I am not aware of a single respected bible scholar who agrees with your 'miracle of hearing' theory in Acts 2. Many of the commentaries on Acts mention this theory, but they all universally reject it as being untenable:
A Bible Handbook to the Acts of the Apostles - Mal Couch (President of Tyndale Theological Seminary)
What Is Speaking in Tongues?
The ability to speak in tongues was the ability to speak in known human languages that were unknown to the speaker. This definition is arrived at by noting that the word for tongue (glossa) is used in the New Testament for the physical organ of the tongue, but it frequently refers to language or speech. At the first manifestation of the gift in Acts 2, Luke carefully described the nature of the gift. When he stated that they "began to speak with other tongues" (Acts 2:4), he used the normal word for language (glossa). He underscored that known human languages were involved when he used the word dialect (dialektos) and then proceeded to tell his readers what languages were being spoken (vv. 6, 8).
Those who heard the tongues speaking on the day of Pentecost were Jews who had been part of the great dispersion of Israel. These had returned to the city of Jerusalem from many parts of the world to celebrate the feast of Pentecost. These Jews, expecting to hear Hebrew and Aramaic, were amazed to hear unschooled Galileans speaking Gentile languages fluently. According to Luke, every person was amazed by the phenomenon because "they were each one hearing them speak in his own language" (2:6). These languages were from almost every part of the Gentile world, both major languages and dialects. These Jews heard that day known languages, not ecstatic utterances.

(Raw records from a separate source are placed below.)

beta-N₄Si₃ (No. 176), B–vacancy complex (B_Si–V_N), charge +1, spin 1/2, on the N site with 3 Si at a mean 1.73 Å, about Cs symmetry, nucleus: N with 3 Si at 1.70 to 1.76 Å, 1.7 Å from the atom with the most spin, mean of 2 alike | r2SCAN on HSE06 geometries (remark: this charge is never the stable one; in a test radical the isotropic part was over 25% off the all-electron value) | isotropic part of the nitrogen-14 hyperfine tensor: 7.42 MHz | nitrogen-14 anisotropic hyperfine parameter (A∥ − a)/2: 1.50 MHz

Calculated properties

compound; space group; system; functional; remark; result; experiment
AlZn; P63/mmc; -; r2SCAN+rVV10; -; net magnetic moment μ 0.00 Bohr magnetons per atom; -
L12 AlCu3; -; -; r2SCAN meta-GGA; -; ΔEf -0.19 eV atom⁻¹; AlCu3 (phase not stated): formation enthalpy = -16.8 kcal/mol (298 K)
BiSnW8; P4/mmm; -; r2SCAN+rVV10; -; mean atomic volume 18.3 Å^3/atom; -
Sn2TiO6; Cmm2; -; HSE06 hybrid DFT; -; "calculated min. direct gap 3.71 eV; calculated band gap in the presence of spin-orbit coupling 3.71 eV; volumetric mass density 6.11 g/cm^3; energy relative to competing phases 28 meV atom⁻¹"; -
Ga3CuP2S2; P-4m2; -; r2SCAN meta-GGA; -; ion-clamped dielectric constant (r²SCAN) 8.51; -
Ta2MoBSb; Cmcm; -; r2SCAN+rVV10; -; "volumetric mass density 11.28 g/cm^3; energy relative to competing phases 229 meV atom⁻¹; energy of cohesion 6.57 eV atom⁻¹; total DOS at the Fermi energy 0.30 per eV per atom"; -
InBe2PN4; I-42m; -; r2SCAN+rVV10; -; bulk modulus B 208 GPa; -
CaMg3Si4O12; P2/c; -; r2SCAN meta-GGA; -; mean atomic volume 10.9 Å^3/atom; -
ordered Cs0.5Rb0.5In0.5Ga0.5O2; I-4; point defect Zn_Ga; derived from HSE06, and from the study of a defect (r2SCAN, against HSE06's band edges, with one trapped carrier's self-interaction removed); -; energy distance of the dopant acceptor level from the valence or conduction band edge, whichever is closer 1.68 eV; -
BaLaMgSbO6; Pc; -; GGA-PBEsol; -; bulk modulus B 130 GPa; -
VScO4; P-1; -; r2SCAN meta-GGA; -; "volumetric mass density 3.13 g/cm^3; energy relative to competing phases 22 meV atom⁻¹; energy of cohesion 6.46 eV atom⁻¹"; VScO4 (I41/amd): density = 3600 kg/m³
ordered PbZr0.4Ti0.6O3; Pmm2; -; r2SCAN meta-GGA; -; "volumetric mass density 7.76 g/cm^3; energy relative to competing phases 27 meV atom⁻¹; energy of cohesion 5.88 eV atom⁻¹"; -
V2SnI6; R3m; -; HSE06 hybrid DFT; -; calculated band-gap energy 2.55 eV; -
Ni20Mo3B6; Imm2; -; r2SCAN meta-GGA; -; net magnetic moment μ 0.00 Bohr magnetons per atom; -
Al3NiTa2; P63/mmc; -; r2SCAN meta-GGA; -; "root mean square Fermi velocity 4.16 10⁵ m/s; a-axis plasma frequency 2.32 eV; unscreened plasma frequency along b 2.32 eV; intraband plasma frequency for c-axis polarisation 4.11 eV"; -
Ti4Rb2O9; P63/m; -; r2SCAN meta-GGA; -; ΔEf -3.06 eV atom⁻¹; -
Al15ZrHfPa3Lu20C32(001); Cm; -; r2SCAN meta-GGA; on the ZrAl7 side of (001), C next to Zr, H to C; EFS(CH4 dissociation, adjacent fragments, r²SCAN) -0.28 eV; -
In2Ir2Sc3Dy5; F-43m; -; GGA-PBEsol; -; bulk modulus B 76 GPa; -
GdLa; P63/mmc; -; r2SCAN meta-GGA; -; net magnetic moment μ 0.00 Bohr magnetons per atom; -
RbCuGaAlS4; C2/c; -; HSE06 hybrid DFT; -; calculated min. direct gap 2.90 eV; -
Bi2Ag37; C2/m; -; r2SCAN meta-GGA; -; calculated band-gap energy 0.00 eV; -
pseudowollastonite-type BaGeO3; -; carriers: electrons; HSE06 hybrid DFT; -; "effective mass m* of electrons along the axis of smallest mass from the HSE06 hybrid functional 0.45 m_0; maximum eigenvalue of the electron effective mass tensor at the HSE06 level 0.47 m_0; assured electron density-of-states effective mass (HSE06) 0.45 m_0; HSE06 Fermi surface complexity factor for electrons 1; assured Fermi surface complexity factor for electrons from HSE06 1; smallest HSE06-calculated vertical energy difference between the electron band and the next band near the CB edge 1.24 eV"; -
Pd3CuCsSe4(11-22); P3m1; -; r2SCAN+rVV10; may be polar; surface energy 0.58 J m⁻²; -
CuPdBa6(2-1-12); P-31c; -; r2SCAN meta-GGA; -; surface energy 0.38 J m⁻²; -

From the words used and from the context itself, it is abundantly clear that the tongues speaking in Acts 2 had to do with known human languages that were unknown to the ones who spoke. It is a solid rule of biblical interpretation that the meaning of clear passages must determine the meanings in obscure passages. Acts 2 is a passage which clearly describes the gift of tongues.
The matter of tongues speaking is not really dealt with a great deal in the Scriptures. Luke in the book of Acts and Paul in the book of 1 Corinthians give our pertinent information on this phenomenon. The only other passage where tongues is specifically mentioned is Mark 16, where it is said that believers would speak with "new tongues." Robert Gromacki observes:
Assuming that the passage is genuine, the usage of the adjective kainos rather than its synonym neos is noteworthy... kainos refers to the new primarily in reference to quality... whereas neos refers to the recent. It is admitted by all that the phenomenon of speaking in tongues did not occur in the Old Testament or Gospel periods and that it first happened on the day of Pentecost (Acts 2). Therefore, if speaking in tongues had involved unknown languages never spoken before, Christ would have used neos (new in time).
But since Heused kainos, this must refer to foreign languages which were new to the speaker, but which had been in existence before."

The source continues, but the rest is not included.